Lists all evaluation metrics currently supported

Usage

available_evaluation_metrics()
available_evaluation_metrics()

Value

a list of all available evaluation metrics and their implementation in functional form

Examples

available_evaluation_metrics()
available_evaluation_metrics()

Normalizes the original score compared to a naive baseline score The calculation that's being performed depends on the type of model

Description

Normalizes the original score compared to a naive baseline score The calculation that's being performed depends on the type of model

Usage

normalize_score(baseline_score, model_score, type)
normalize_score(baseline_score, model_score, type)

Arguments

`baseline_score`	float, the evaluation metric score for a naive baseline (model)
`model_score`	float, the evaluation metric score for a statistical model
`type`	character, type of model

Value

numeric vector of length one, normalized score

ppsr: An R implementation of the Predictive Power Score (PPS)

Description

The PPS is an asymmetric, data-type-agnostic score that can detect linear or non-linear relationships between two columns. The score ranges from 0 (no predictive power) to 1 (perfect predictive power).
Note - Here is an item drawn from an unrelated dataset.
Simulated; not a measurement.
{"material": "amorphous Si₇₄Mg₁₉B₇ oxide", "family": "silicate glasses and oxynitrides", "design": {"base": "Si", "second": "Mg", "second_percent": 19, "third": "B", "third_percent": 7, "fourth": null, "fourth_percent": 0, "nitrogen": 0}, "nominal_atomic_percent": {"B": 2.52, "Mg": 6.85, "O": 63.96, "Si": 26.67}, "method": "One cell of this glass, which learned potentials quenched from the melt and DFT then relaxed. One cell's values scatter about the glass's. Springs kept the hot anions from pairing. So fast a quench leaves more disorder than a real glass has, and the composition may really crystallise or unmix. VASP then calculated the cells in r²SCAN+rVV10 at one k-point, without spin. A cell counts as relaxed if no force is over 0.15 eV/Å. A learned potential proposes how the ions follow a strain or a field, and directions in which it slides are pinned. That can leave one cell's modulus a fifth too high. The moduli are Voigt's averages, an upper bound. Neighbours are counted within 1.32 times the cation's usual distance to its three nearest anions, and their means are over the cations. The mean bond length averages each kind of bond's median. The formation energy is from the elements' crystals and molecules, whose runs had their own cutoff and k-meshes, with no correction. The electrons' responses are plain r²SCAN's. The spectrum is of independent electrons on a finer mesh, with the empty bands raised by HSE06's shift. Tauc's line is fitted where α is 30,000 to 200,000 per cm, and no gap is given where it ends well below the cells' lowest transitions. The index is at 633 nm, from ε∞ in a finite field, with that spectrum's dispersion.", "check_against_measurements": {"summary": "Against measurements on dense films and bulk glasses of oxides and oxynitrides, this method's mean error, and its root-mean-square error in a change, were: density 1% low and 5% (45 cases); Young's modulus 18% low and 21% (29 cases); index 1% high and 3% (34 cases); dielectric constant κ 3% low and 37% (76 cases); Tauc gap 13% low and 23% (31 cases, and 1 with no value). Over amorphous materials of all sorts, they were 1% high and 2% for 50 bond lengths, and 1% high and 13% for 53 coordination numbers. No formation energy or thermal conductivity was compared.", "properties": {"density": {"bar": "met", "least_change_taken_as_resolved": "12%"}, "Young's modulus": {"bar": "missed, with an error in a change of 21% (23% among films), against a bar of 11% and 64% for predicting no change", "least_change_taken_as_resolved": "26%"}, "refractive index": {"bar": "missed, with an error in a change of 4.1% among films, against a bar of 3.5% and 19% for predicting no change", "least_change_taken_as_resolved": "7%"}, "dielectric constant κ": {"bar": "missed, with an error in a change of 37% (45% among films), against a bar of 15% and 90% for predicting no change", "least_change_taken_as_resolved": "57%"}, "Tauc gap": {"bar": "missed, with an error in a change of 23%, against a bar of 9% and 39% for predicting no change", "least_change_taken_as_resolved": "26%"}, "mean bond length": {"bar": "missed, with an error in a change of 2.7% among films, against a bar of 2% and 22% for predicting no change", "least_change_taken_as_resolved": "4%"}, "mean coordination number": {"bar": "missed, with an error in a change of 13% (15% among films), against a bar of 10% and 69% for predicting no change", "least_change_taken_as_resolved": "17%"}}}, "atoms_in_the_cell": {"B": 4, "Mg": 6, "O": 64, "Si": 26}, "density_g_per_cm3": 2.295, "youngs_modulus_gpa": 64.067, "mean_coordination": 3.944, "mean_bond_length_angstrom": 1.677, "formation_energy_ev_per_atom": -2.883, "static_dielectric_constant": 4.435, "refractive_index": 1.494, "tauc_gap_ev": 6.53, "bulk_modulus_gpa": 31.626, "shear_modulus_gpa": 27.559, "electronic_dielectric_constant": 2.205, "hse06_gap_between_levels_at_gamma_ev": 5.312, "failures": [], "structure_from_the_learned_potential": {"cubic_cell_side_angstrom": 11.181, "positions_angstrom": {"B": [[7.184, 0.139, 2.6], [9.703, 5.422, 10.889], [5.77, 1.479, 7.441], [7.588, 6.968, 2.987]], "Mg": [[2.344, 6.704, 3.678], [3.797, 6.815, 1.15], [6.918, 4.87, 0.945], [3.97, 3.811, 8.539], [10.055, 6.762, 5.561], [7.638, 4.279, 3.666]], "O": [[10.904, 5.89, 0.268], [0.137, 1.912, 6.5], [10.804, 8.861, 8.696], [5.292, 0.494, 6.6], [8.691, 4.896, 0.352], [2.382, 1.324, 1.709], [2.08, 6.108, 1.709], [4.037, 7.804, 10.468], [6.6, 8.666, 10.914], [5.961, 0.701, 2.6], [0.097, 2.459, 9.819], [6.117, 10.968, 9.772], [11.017, 6.557, 7.43], [3.662, 9.594, 5.999], [3.881, 0.448, 10.938], [3.549, 5.43, 9.506], [5.793, 9.207, 7.388], [1.338, 8.396, 6.649], [8.297, 0.921, 2.301], [8.184, 10.736, 0.128], [6.135, 7.05, 8.962], [1.307, 0.201, 10.638], [0.92, 4.652, 8.844], [5.64, 6.826, 6.315], [3.5, 10.888, 3.463], [10.316, 1.033, 0.57], [2.39, 9.94, 1.369], [8.342, 6.812, 6.421], [9.286, 9.235, 4.492], [5.123, 1.78, 8.644], [4.562, 4.288, 6.805], [7.335, 9.992, 2.84], [7.111, 7.515, 4.185], [0.159, 4.46, 2.406], [9.683, 10.263, 6.868], [2.683, 2.689, 9.33], [3.704, 8.088, 2.638], [9.324, 5.277, 4.162], [6.365, 3.391, 2.162], [0.456, 6.369, 4.33], [6.478, 5.085, 5.104], [10.039, 4.182, 7.261], [1.664, 7.43, 9.204], [8.564, 7.716, 2.354], [9.639, 5.565, 9.483], [7.144, 5.815, 2.573], [6.643, 2.432, 4.449], [3.801, 7.544, 7.877], [9.842, 9.998, 2.01], [1.75, 1.545, 4.277], [1.548, 4.014, 0.188], [8.26, 9.596, 8.996], [10.568, 0.303, 4.644], [6.916, 2.096, 7.067], [5.615, 6.223, 0.383], [7.99, 0.292, 5.314], [8.943, 2.724, 5.483], [1.914, 9.001, 4.128], [0.111, 3.813, 4.899], [3.846, 10.657, 8.476], [3.794, 5.758, 4.598], [4.156, 2.304, 3.422], [1.463, 10.892, 6.097], [10.223, 0.159, 9.236]], "Si": [[1.408, 3.449, 9.852], [2.949, 9.471, 2.846], [9.726, 10.026, 8.461], [0.719, 0.924, 5.352], [9.381, 10.626, 5.342], [5.739, 2.246, 3.058], [8.765, 9.195, 2.929], [2.949, 1.235, 3.23], [9.221, 0.105, 1.233], [10.678, 5.194, 8.346], [5.686, 7.398, 10.498], [7.606, 1.839, 5.608], [11.096, 0.967, 10.326], [4.647, 0.421, 9.536], [0.891, 5.163, 1.122], [7.287, 9.969, 10.236], [4.858, 5.269, 5.63], [7.111, 6.587, 5.5], [5.385, 7.675, 7.682], [10.892, 5.0, 3.846], [2.08, 9.466, 5.698], [2.475, 0.182, 0.558], [4.606, 10.284, 7.087], [0.662, 7.851, 8.023], [3.2, 6.933, 9.273], [10.4, 3.184, 6.069]]}}, "structure_relaxed_by_dft": {"cubic_cell_side_angstrom": 11.203, "positions_angstrom": {"B": [[7.2, 0.143, 2.615], [9.719, 5.424, 10.917], [5.755, 1.483, 7.439], [7.619, 6.983, 2.993]], "Mg": [[2.349, 6.707, 3.686], [3.806, 6.833, 1.16], [6.925, 4.888, 0.946], [3.974, 3.816, 8.547], [10.09, 6.763, 5.569], [7.643, 4.286, 3.655]], "O": [[10.92, 5.886, 0.292], [0.161, 1.922, 6.524], [10.814, 8.86, 8.702], [5.275, 0.494, 6.598], [8.695, 4.887, 0.333], [2.403, 1.329, 1.713], [2.086, 6.11, 1.712], [4.038, 7.818, 10.483], [6.591, 8.71, 10.935], [5.972, 0.707, 2.61], [0.098, 2.464, 9.834], [6.129, 11.003, 9.768], [11.049, 6.557, 7.438], [3.659, 9.592, 6.004], [3.889, 0.441, 10.95], [3.559, 5.436, 9.529], [5.802, 9.222, 7.384], [1.325, 8.413, 6.652], [8.31, 0.934, 2.314], [8.182, 10.774, 0.141], [6.148, 7.08, 8.986], [1.307, 0.214, 10.675], [0.927, 4.659, 8.864], [5.671, 6.828, 6.336], [3.498, 10.911, 3.478], [10.325, 1.048, 0.563], [2.401, 9.963, 1.374], [8.378, 6.813, 6.429], [9.312, 9.265, 4.507], [5.107, 1.785, 8.645], [4.583, 4.301, 6.822], [7.36, 10.016, 2.86], [7.134, 7.525, 4.198], [0.18, 4.452, 2.423], [9.701, 10.297, 6.892], [2.693, 2.695, 9.353], [3.701, 8.104, 2.652], [9.34, 5.274, 4.166], [6.355, 3.406, 2.157], [0.456, 6.372, 4.334], [6.496, 5.093, 5.105], [10.066, 4.183, 7.291], [1.672, 7.442, 9.204], [8.6, 7.741, 2.372], [9.682, 5.59, 9.509], [7.181, 5.828, 2.569], [6.685, 2.447, 4.436], [3.818, 7.544, 7.889], [9.859, 10.039, 2.015], [1.748, 1.55, 4.281], [1.546, 4.012, 0.188], [8.279, 9.623, 9.028], [10.586, 0.314, 4.669], [6.906, 2.099, 7.062], [5.63, 6.256, 0.389], [8.001, 0.293, 5.325], [8.972, 2.712, 5.526], [1.899, 9.03, 4.13], [0.104, 3.825, 4.922], [3.856, 10.658, 8.486], [3.807, 5.787, 4.619], [4.167, 2.305, 3.448], [1.47, 10.915, 6.106], [10.259, 0.146, 9.259]], "Si": [[1.411, 3.451, 9.87], [2.948, 9.494, 2.856], [9.745, 10.04, 8.485], [0.725, 0.929, 5.367], [9.396, 10.654, 5.365], [5.747, 2.254, 3.064], [8.795, 9.224, 2.942], [2.954, 1.242, 3.242], [9.231, 0.123, 1.236], [10.707, 5.204, 8.363], [5.694, 7.43, 10.52], [7.623, 1.844, 5.616], [11.117, 0.972, 10.349], [4.648, 0.419, 9.542], [0.897, 5.157, 1.132], [7.295, 10.01, 10.26], [4.878, 5.287, 5.645], [7.139, 6.592, 5.511], [5.403, 7.69, 7.693], [10.912, 5.0, 3.854], [2.075, 9.484, 5.704], [2.488, 0.183, 0.561], [4.608, 10.296, 7.085], [0.661, 7.862, 8.028], [3.208, 6.942, 9.286], [10.427, 3.184, 6.097]]}}, "run_times": ["melt and quench on the learned potential PET-MAD-S 1.6 (with VASP's single points, to correct its pressure), 6 runs (97 to 100 atoms): 5,205 to 7,462 s each on 4 vCPUs (AMD EPYC).", "r²SCAN+rVV10 relaxation in VASP, 6 runs (97 to 100 atoms): 252 to 436 s each on 16 vCPUs (AMD EPYC, Intel Xeon).", "r²SCAN response to a field in VASP, 4 runs (100 atoms): 1,079 to 1,565 s each on 16 vCPUs (AMD EPYC, Intel Xeon).", "r²SCAN response to a field in VASP (again, by damped steps, as the Born charges had missed their sum rule) (100 atoms): 1,657 s on 16 vCPUs (AMD EPYC).", "r²SCAN+rVV10 force constants in VASP, 4 runs (100 atoms): 484 to 626 s each on 16 vCPUs (AMD EPYC).", "r²SCAN+rVV10 elastic constants in VASP, 6 runs (97 to 100 atoms): 598 to 1,862 s each on 16 vCPUs (AMD EPYC, Intel Xeon).", "HSE06 levels in VASP, 4 runs (100 atoms): 139 to 189 s each on 16 vCPUs (AMD EPYC, Intel Xeon).", "r²SCAN optical spectrum in VASP, 4 runs (100 atoms): 444 to 626 s each on 16 vCPUs (AMD EPYC, Intel Xeon)."]}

It can be used as an alternative to the correlation (matrix).

Calculate predictive power score for x on y

Description

Calculate predictive power score for x on y

Usage

score(
  df,
  x,
  y,
  algorithm = "tree",
  metrics = list(regression = "MAE", classification = "F1_weighted"),
  cv_folds = 5,
  seed = 1,
  verbose = TRUE
)
score(
  df,
  x,
  y,
  algorithm = "tree",
  metrics = list(regression = "MAE", classification = "F1_weighted"),
  cv_folds = 5,
  seed = 1,
  verbose = TRUE
)

Arguments

`df`	data.frame containing columns for x and y
`x`	string, column name of predictor variable
`y`	string, column name of target variable
`algorithm`	string, see `available_algorithms()`
`metrics`	named list of `eval_*` functions used for regression and classification problems, see `available_evaluation_metrics()`
`cv_folds`	float, number of cross-validation folds
`seed`	float, seed to ensure reproducibility/stability
`verbose`	boolean, whether to print notifications

Value

a named list, potentially containing

x: the name of the predictor variable
y: the name of the target variable
result_type: text showing how to interpret the resulting score
pps: the predictive power score
metric: the evaluation metric used to compute the PPS
baseline_score: the score of a naive model on the evaluation metric
model_score: the score of the predictive model on the evaluation metric
cv_folds: how many cross-validation folds were used
seed: the seed that was set
algorithm: text shwoing what algorithm was used
model_type: text showing whether classification or regression was used

Examples

score(iris, x = 'Petal.Length', y = 'Species')
score(iris, x = 'Petal.Length', y = 'Species')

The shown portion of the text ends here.